Secures approximately $90 million of excess of loss reinsurance coverage from panel of reinsurers
RALEIGH, N.C., June 27, 2024 (GLOBE NEWSWIRE) -- Enact Holdings, Inc. (Nasdaq: ACT) (Enact), a leading provider of private mortgage insurance through its insurance subsidiaries, today announced that its flagship legal entity, Enact Mortgage Insurance Corporation, has secured approximately $90 million of additional excess of loss (XOL) reinsurance coverage. This credit risk transfer (CRT) transaction covers a portion of existing mortgage insurance policies written from July 1, 2023 through December 31, 2023 and is effective June 1, 2024. Reinsurance coverage is provided by a panel of reinsurers each currently rated “A-” or better by Standard & Poor’s (“S&P”) and A.M. Best Company, Inc., and rated “A3” or better by Moody’s.
“This transaction marks another step in the successful execution of our CRT strategy,” said Rohit Gupta, President and CEO of Enact. "We remain committed to our efforts to minimize credit risk and enhance our capital efficiency while continuing to deliver value for all our stakeholders.”

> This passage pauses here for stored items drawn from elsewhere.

V 6.374 9.659 3.607
O 5.904 1.242 4.015
O 5.431 4.045 3.985
O 12.253 4.084 4.013
O 12.834 1.408 4.129
O 11.641 10.154 4.164
O 13.774 14.06 4.409
O 11.311 12.856 4.546
Te 9.097 1.289 4.899
O 10.39 2.656 4.893
V 5.502 2.4 5.074
O 10.1 5.372 5.142
O 13.655 8.555 5.083
O 13.629 11.344 5.135
Te 8.042 12.76 5.135
V 12.413 2.522 5.225
Te 14.928 12.694 5.173
O 7.396 5.695 5.372
V 11.609 11.558 5.478
O 7.028 2.958 5.647
O 9.975 11.161 6.004
O 9.33 8.503 6.197

Sn in place of one Te atom (O72SnTe15V16, charge -2), loosely relaxed in r2SCAN:
104
Lattice="6.8204 0 7.1912 10.2306 0 -3.5956 3.4102 14.123 0" pbc="T T T"
O 11.689 10.116 -3.07
O 10.227 0.032 -2.804
O 11.231 12.792 -2.833
O 10.127 5.575 -2.32
Te 9 1.42 -2.217
O 10.281 2.787 -2.237
O 13.627 11.451 -2.148
V 12.374 2.633 -1.927
V 11.578 11.575 -1.817
O 7.021 3.033 -1.26
O 9.97 11.122 -1.281
O 9.502 8.451 -1.05
O 7.553 5.695 -0.96
O 11.952 7.128 -0.966
O 5.094 7.04 -0.855
O 12.142 4.249 -0.466
O 11.823 1.549 -0.432
Te 13.143 8.39 -0.393
O 5.101 9.784 -0.361
O 4.948 1.541 -0.278
O 5.102 4.34 -0.284
Te 3.804 5.685 -0.256
Te 6.352 8.385 -0.332
O 11.891 9.819 -0.337
O 5.286 12.569 -0.305
O 12.085 12.587 -0.323
Sn 10.571 5.711 -0.245
V 13.894 4.482 -0.106
V 7.119 4.478 0.031
V 3.065 9.64 -0.027
V 9.894 9.638 -0.019
O 2.025 4.033 0.417
O 8.285 10.148 0.526
O 8.702 3.92 0.55
O 15.152 10.161 0.569
O 2.404 1.352 0.682
O 9.28 1.285 0.844
O 7.81 12.815 0.812
O 14.627 12.817 0.827
O 17.034 14.119 0.811
O 6.813 0.006 0.873
Te 12.374 1.373 1.349
O 13.674 2.715 1.353
O 13.528 5.486 1.449
Te 4.651 12.837 1.435
Te 11.484 12.817 1.439
Te 5.508 1.334 1.504
O 6.806 2.669 1.506
O 6.68 5.467 1.53
O 10.32 8.593 1.473
O 3.582 8.679 1.453
O 10.224 11.423 1.456
O 17.07 11.458 1.494
V 15.761 2.574 1.655
V 8.869 2.528 1.81
V 8.189 11.574 1.789
V 15.025 11.589 1.811
O 3.804 2.964 2.168
O 10.455 3.084 2.33
O 6.593 11.103 2.35
O 13.434 11.072 2.357
O 4.143 5.708 2.525
O 15.327 7.064 2.642
O 6.089 8.435 2.599
O 12.918 8.402 2.577
O 10.955 5.776 2.713
O 8.461 7.042 2.782
O 15.187 1.604 3.23
O 15.392 4.313 3.165
Te 14.111 5.68 3.21
O 8.375 1.553 3.321
O 8.521 4.338 3.312
Te 7.193 5.652 3.332
Te 9.762 8.357 3.251
Te 16.613 8.357 3.271
O 15.35 9.74 3.302
O 8.515 9.762 3.269
O 8.712 12.555 3.302
O 15.509 12.561 3.33
V 10.556 4.504 3.64
V 17.384 4.58 3.557
V 6.499 9.64 3.603
V 13.31 9.61 3.585
O 5.392 3.948 4.028
O 12.155 3.974 4.147
O 11.712 10.118 4.127
O 5.837 1.254 4.329
O 12.641 1.282 4.419
O 11.248 12.785 4.375
O 13.619 14.116 4.502
Te 8.096 12.845 5.046
Te 8.927 1.341 5.097
O 10.228 2.688 5.084
O 6.972 8.637 5.11
O 13.762 8.585 5.088
O 13.642 11.406 5.083
Te 14.892 12.806 5.084
O 10.076 5.467 5.16
V 12.255 2.514 5.404
V 11.606 11.561 5.376
O 7.116 2.98 5.829
O 9.993 11.113 5.921
O 7.519 5.695 5.997
O 9.52 8.432 6.141

Sn in place of one Te atom (O72SnTe15V16), loosely relaxed in r2SCAN:
104
Lattice="6.8204 0 7.1912 10.2306 0 -3.5956 3.4102 14.123 0" pbc="T T T"
O 11.601 10.136 -3.062
O 11.251 12.814 -2.706
O 13.697 14.042 -2.724
Te 9.057 1.312 -2.268
O 10.354 2.654 -2.197
O 13.461 8.421 -2.085
O 13.577 11.299 -2.065
O 10.026 5.367 -1.926
V 11.557 11.528 -1.761
O 7.078 3.232 -1.363
O 9.923 11.132 -1.23
O 7.457 5.878 -1
O 9.321 8.477 -0.992
O 5.034 7.081 -0.915
O 12.115 1.278 -0.63
Te 3.759 5.719 -0.459
O 5.102 1.592 -0.422
O 5.106 4.406 -0.433
O 11.598 6.987 -0.429
O 12.104 3.932 -0.252
Te 12.952 8.266 -0.252
Te 6.301 8.396 -0.301
O 11.774 9.728 -0.314
O 4.984 9.72 -0.222
O 12.155 12.46 -0.223
V 13.986 4.399 -0.12
V 7.151 4.602 -0.067
O 5.331 12.417 -0.109
Sn 10.676 5.256 -0.009
V 9.767 9.649 0.022
V 2.982 9.558 0.07
O 2.498 1.454 0.395
O 9.359 1.464 0.524
O 1.964 4.097 0.535
O 8.898 4.228 0.452
O 8.186 10.225 0.577
O 15.057 10.212 0.606
O 6.93 0.034 0.799
O 17.208 14.067 0.916
O 7.842 12.942 1.005
O 14.677 12.899 0.982
Te 12.54 1.331 1.201
O 6.964 2.749 1.31
O 13.866 2.654 1.259
Te 5.656 1.37 1.363
O 13.512 5.424 1.421
O 6.645 5.473 1.5
O 17.119 8.635 1.506
O 10.227 8.66 1.53
O 10.177 11.436 1.495
Te 11.497 12.756 1.496
V 2.19 2.54 1.577
O 17.033 11.406 1.598
Te 4.634 12.67 1.605
V 8.909 2.533 1.656
V 8.166 11.62 1.898
V 15.002 11.607 1.915
O 3.822 3.009 2.082
O 10.78 5.587 2.118
O 10.493 3.063 2.215
O 6.538 11.165 2.42
O 13.362 11.152 2.405
O 3.957 5.668 2.475
O 15.255 7.109 2.582
O 5.961 8.483 2.583
O 12.794 8.462 2.608
O 8.453 7.03 2.719
O 17.717 5.933 2.814
O 8.583 1.436 3.07
O 15.371 1.531 3.131
O 8.516 4.272 3.206
O 15.389 4.377 3.221
Te 14.079 5.711 3.167
Te 7.218 5.635 3.291
Te 9.668 8.411 3.289
Te 16.522 8.393 3.264
O 8.395 9.771 3.294
O 15.24 9.769 3.291
V 10.554 4.494 3.416
O 8.768 12.437 3.454
O 15.514 12.52 3.467
V 6.379 9.658 3.623
V 13.208 9.667 3.619
V 17.34 4.638 3.748
O 5.448 4.047 3.961
O 12.157 4.112 3.958
O 11.627 10.204 4.18
O 6.13 1.418 4.253
O 12.743 1.48 4.253
O 10.292 0.048 4.613
O 11.23 12.908 4.621
Te 8.992 1.399 4.949
O 10.296 2.78 4.901
O 10.109 5.563 4.88
O 13.661 8.653 5.116
O 13.588 11.415 5.153
Te 8.151 12.7 5.207
Te 14.891 12.749 5.212
V 5.643 2.599 5.263
V 12.314 2.64 5.288
V 11.563 11.59 5.508
O 7.14 3.213 5.877
O 9.951 11.108 6.017
O 9.434 8.433 6.151

Sn in place of one Te atom (O72SnTe15V16, charge -1, atomic moments summing to 0.9 μB), loosely relaxed in r2SCAN:
104
Lattice="6.8204 0 7.1912 10.2306 0 -3.5956 3.4102 14.123 0" pbc="T T T"
O 11.616 10.167 -3.054
O 11.274 12.838 -2.679
O 13.698 14.053 -2.724
Te 9.036 1.319 -2.287
O 10.346 2.652 -2.216
O 13.453 8.425 -2.108
O 13.599 11.311 -2.053
O 10.073 5.354 -1.873
V 11.574 11.542 -1.746
O 7.092 3.22 -1.39
O 9.938 11.155 -1.217
O 7.448 5.898 -0.982
O 9.33 8.509 -1.032
O 5.014 7.105 -0.921
O 12.079 1.322 -0.586
O 5.113 4.414 -0.458
Te 3.737 5.714 -0.509
O 11.624 6.982 -0.451
O 5.095 1.595 -0.449
O 12.136 3.983 -0.294
Te 12.961 8.253 -0.267
Te 6.293 8.388 -0.319
O 11.777 9.723 -0.315
O 4.989 9.731 -0.23
O 12.182 12.457 -0.203
V 13.969 4.414 -0.127
V 7.104 4.613 -0.064
O 5.349 12.43 -0.107
V 9.778 9.651 0.017
Sn 10.687 5.269 0.081
V 2.987 9.578 0.06
O 2.498 1.422 0.445
O 8.866 4.193 0.399
O 9.336 1.403 0.454
O 1.97 4.078 0.522
O 8.202 10.239 0.577
O 15.079 10.233 0.621
O 6.911 0.01 0.785
O 17.233 14.073 0.849
O 7.85 12.934 1.02
O 14.723 12.914 1.001
Te 12.547 1.309 1.232
O 13.873 2.646 1.247
Te 5.65 1.378 1.326
O 6.965 2.738 1.281
O 13.547 5.41 1.439
O 6.632 5.448 1.521
O 10.195 8.624 1.501
O 17.088 8.602 1.502
O 10.202 11.423 1.501
Te 11.498 12.769 1.506
V 2.195 2.544 1.587
V 8.939 2.517 1.563
O 17.067 11.408 1.609
Te 4.644 12.693 1.602
V 8.18 11.606 1.902
V 15.035 11.615 1.932
O 3.835 3.011 2.076
O 10.521 3.071 2.058
O 10.746 5.655 2.091
O 6.555 11.168 2.438
O 13.391 11.182 2.426
O 3.982 5.692 2.495
O 5.936 8.499 2.573
O 12.796 8.512 2.567
O 8.392 7.023 2.719
O 15.223 7.098 2.656
O 17.697 5.93 2.853
O 8.632 1.428 3.029
O 15.378 1.517 3.102
O 8.52 4.222 3.192
Te 14.039 5.674 3.216
O 15.381 4.366 3.265
Te 7.219 5.566 3.309
Te 9.656 8.343 3.268
Te 16.514 8.373 3.269
O 8.398 9.728 3.295
O 15.249 9.767 3.3
V 10.544 4.419 3.392
O 8.812 12.405 3.462
O 15.561 12.509 3.489
V 6.388 9.647 3.625
V 13.222 9.68 3.612
V 17.329 4.633 3.796
O 5.465 4.027 3.939
O 12.195 4.058 3.903
O 6.159 1.403 4.229
O 12.781 1.433 4.247
O 11.648 10.223 4.189
O 10.308 0.031 4.572
O 11.261 12.914 4.618
Te 9.017 1.394 4.887
O 10.321 2.767 4.889
O 10.106 5.615 4.873
O 13.655 8.64 5.098
V 5.668 2.594 5.229
V 12.351 2.636 5.239
O 13.615 11.417 5.172
Te 8.174 12.715 5.195
Te 14.908 12.764 5.221
V 11.581 11.596 5.512
O 7.139 3.213 5.865
O 9.961 11.14 6.024
O 9.422 8.479 6.124

Cr in place of one V atom (CrO72Te16V15, charge +1), loosely relaxed in r2SCAN:
104
Lattice="6.8204 0 7.1912 10.2306 0 -3.5956 3.4102 14.123 0" pbc="T T T"
O 11.686 10.097 -3.105
O 11.215 12.785 -2.816
O 13.639 14.118 -2.696
O 13.606 11.391 -2.156
Te 8.96 1.313 -2.094
O 10.232 2.694 -2.058
O 10.043 5.427 -2.139
V 11.584 11.551 -1.828
V 12.232 2.521 -1.716
O 7.08 3.049 -1.318
O 9.972 11.06 -1.307
O 7.578 5.727 -1.063
O 5.168 7.08 -1.016
O 9.508 8.373 -1.011
O 11.917 7.033 -0.941
O 5.162 4.367 -0.411
Te 3.92 5.769 -0.423
Te 6.403 8.433 -0.353
Te 13.174 8.392 -0.352
O 11.901 9.762 -0.373
O 11.821 1.51 -0.253
O 4.966 1.583 -0.336
O 11.93 4.354 -0.341
Te 10.654 5.712 -0.346
O 5.098 9.774 -0.347
O 12.078 12.541 -0.32
O 5.241 12.558 -0.316
V 7.196 4.501 -0.073
V 14.004 4.516 -0.008
V 3.067 9.601 -0.024
V 9.873 9.616 -0.033
O 8.799 4.024 0.485
O 8.263 10.1 0.498
O 15.093 10.094 0.508
O 1.858 4.048 0.575
O 9.248 1.338 0.743
O 6.82 0.001 0.829
O 2.388 1.372 0.805
O 7.79 12.79 0.785
O 14.637 12.786 0.775
O 13.687 0 0.933
Te 5.585 1.35 1.416
O 6.862 2.723 1.411
O 6.676 5.508 1.429
O 10.191 11.409 1.431
O 17.024 11.392 1.448
Te 11.474 12.77 1.439
Te 12.409 1.297 1.526
O 13.663 2.695 1.5
O 13.503 5.495 1.504
O 3.555 8.612 1.488
O 10.399 8.645 1.478
Te 4.659 12.755 1.457
V 8.881 2.558 1.749
V 15.646 2.583 1.84
V 8.165 11.56 1.775
V 14.994 11.554 1.769
O 10.488 3.033 2.292
O 3.612 3.079 2.333
O 6.563 11.055 2.304
O 13.382 11.07 2.296
O 10.941 5.702 2.486
O 4.149 5.742 2.599
O 8.551 7.068 2.592
O 6.111 8.366 2.593
O 12.942 8.372 2.597
O 15.404 7.055 2.666
O 8.384 1.557 3.25
O 8.551 4.351 3.205
Te 7.293 5.743 3.179
Te 9.787 8.415 3.232
O 8.502 9.774 3.235
O 15.322 9.796 3.231
O 15.203 1.58 3.332
O 15.392 4.371 3.268
Te 14.112 5.761 3.257
Te 16.618 8.451 3.259
O 8.656 12.552 3.281
O 15.485 12.559 3.276
V 10.579 4.504 3.523
Cr 17.405 4.505 3.606
V 6.469 9.61 3.574
V 13.289 9.627 3.569
O 5.358 4.013 4.144
O 12.178 4.037 4.083
O 11.685 10.102 4.101
O 12.643 1.366 4.339
O 10.241 0.004 4.446
O 11.205 12.791 4.379
O 5.878 1.386 4.452
Te 8.992 1.338 5.011
O 10.248 2.729 5.023
O 10.073 5.526 5.031
O 13.608 11.416 5.036
Te 14.899 12.77 5.044
O 6.987 8.633 5.089
O 13.826 8.669 5.084
Te 8.1 12.731 5.066
V 12.279 2.586 5.348
V 11.583 11.563 5.37
O 9.982 11.045 5.893
O 7.042 3.122 6.028
O 7.526 5.697 6.241
O 9.526 8.353 6.191

Cr in place of one V atom (CrO72Te16V15, charge -1, atomic moments summing to 1.8 μB), loosely relaxed in r2SCAN:
104
Lattice="6.8204 0 7.1912 10.2306 0 -3.5956 3.4102 14.123 0" pbc="T T T"
O 11.689 10.124 -3.054
O 10.241 0.028 -2.783
O 11.211 12.807 -2.797
Te 9.003 1.397 -2.2
O 10.274 2.773 -2.236
O 10.133 5.586 -2.174
O 13.62 11.453 -2.141
V 12.335 2.632 -1.961
V 11.59 11.584 -1.802
O 7.062 3.076 -1.279
O 9.993 11.083 -1.257
O 7.526 5.757 -0.96
O 9.527 8.409 -1.027
O 5.058 7.036 -0.893
O 11.961 7.099 -0.943
O 11.789 1.607 -0.406
O 11.991 4.361 -0.389
Te 10.689 5.737 -0.422
O 5.001 1.546 -0.315
O 5.113 4.337 -0.322
Te 3.79 5.666 -0.298
Te 6.329 8.355 -0.338
Te 13.206 8.421 -0.33
O 5.088 9.761 -0.345
O 11.924 9.787 -0.313
O 5.271 12.555 -0.32
O 12.08 12.569 -0.293
V 7.152 4.515 0.022
V 13.973 4.505 -0.048
V 3.057 9.636 -0.009
V 9.891 9.619 -0.009
O 1.997 3.991 0.424
O 8.753 4 0.531
O 8.286 10.099 0.528
O 15.107 10.11 0.537
O 2.46 1.323 0.718
O 9.265 1.323 0.815
O 7.811 12.768 0.786
O 14.618 12.784 0.795
O 17.027 14.117 0.791
O 10.224 14.112 0.906
Te 12.373 1.372 1.347
O 13.69 2.71 1.361
Te 4.669 12.823 1.431
Te 5.546 1.34 1.468
O 6.841 2.692 1.467
O 6.66 5.46 1.539
O 13.507 5.467 1.494
O 10.357 8.598 1.493
O 3.573 8.669 1.508
O 10.218 11.399 1.469
O 17.031 11.425 1.462
Te 11.486 12.779 1.474
V 15.727 2.544 1.684
V 8.877 2.557 1.796
V 8.178 11.542 1.785
V 15.001 11.564 1.793
O 3.704 3.067 2.241
O 10.476 3.086 2.316
O 6.576 11.066 2.329
O 13.406 11.058 2.333
O 4.117 5.761 2.59
O 10.943 5.777 2.642
O 15.329 7.053 2.643
O 6.089 8.388 2.6
O 12.929 8.38 2.581
O 8.486 7.042 2.716
O 15.209 1.577 3.238
O 15.384 4.317 3.221
Te 14.115 5.691 3.249
O 8.402 1.572 3.305
O 8.54 4.341 3.274
Te 7.235 5.681 3.33
Te 16.617 8.346 3.258
Te 9.765 8.364 3.259
O 15.336 9.731 3.275
O 8.503 9.754 3.257
O 8.682 12.54 3.29
O 15.485 12.557 3.299
Cr 17.334 4.462 3.474
V 10.57 4.517 3.595
V 6.477 9.612 3.589
V 13.316 9.593 3.586
O 5.381 4.006 4.037
O 12.177 4.027 4.123
O 11.71 10.093 4.124
O 5.854 1.268 4.333
O 12.665 1.343 4.375
O 11.228 12.757 4.361
O 10.215 0.001 4.505
Te 8.058 12.812 5.031
Te 8.957 1.373 5.086
O 10.264 2.713 5.063
O 10.05 5.477 5.116
O 6.971 8.624 5.096
O 13.769 8.581 5.095
O 13.63 11.398 5.06
Te 14.885 12.791 5.063
V 12.291 2.562 5.377
V 11.593 11.54 5.369
O 7.109 3.05 5.783
O 9.983 11.078 5.916
O 7.475 5.74 6.095
O 9.496 8.406 6.198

About Enact Holdings, Inc.
Enact (Nasdaq: ACT), operating principally through its wholly-owned subsidiary Enact Mortgage Insurance Corporation since 1981, is a leading U.S. private mortgage insurance provider committed to helping more people achieve the dream of homeownership. Building on a deep understanding of lenders' businesses and a legacy of financial strength, we partner with lenders to bring best-in class service, leading underwriting expertise, and extensive risk and capital management to the mortgage process, helping to put more people in homes and keep them there. By empowering customers and their borrowers, Enact seeks to positively impact the lives of those in the communities in which it serves in a sustainable way. Enact is headquartered in Raleigh, North Carolina.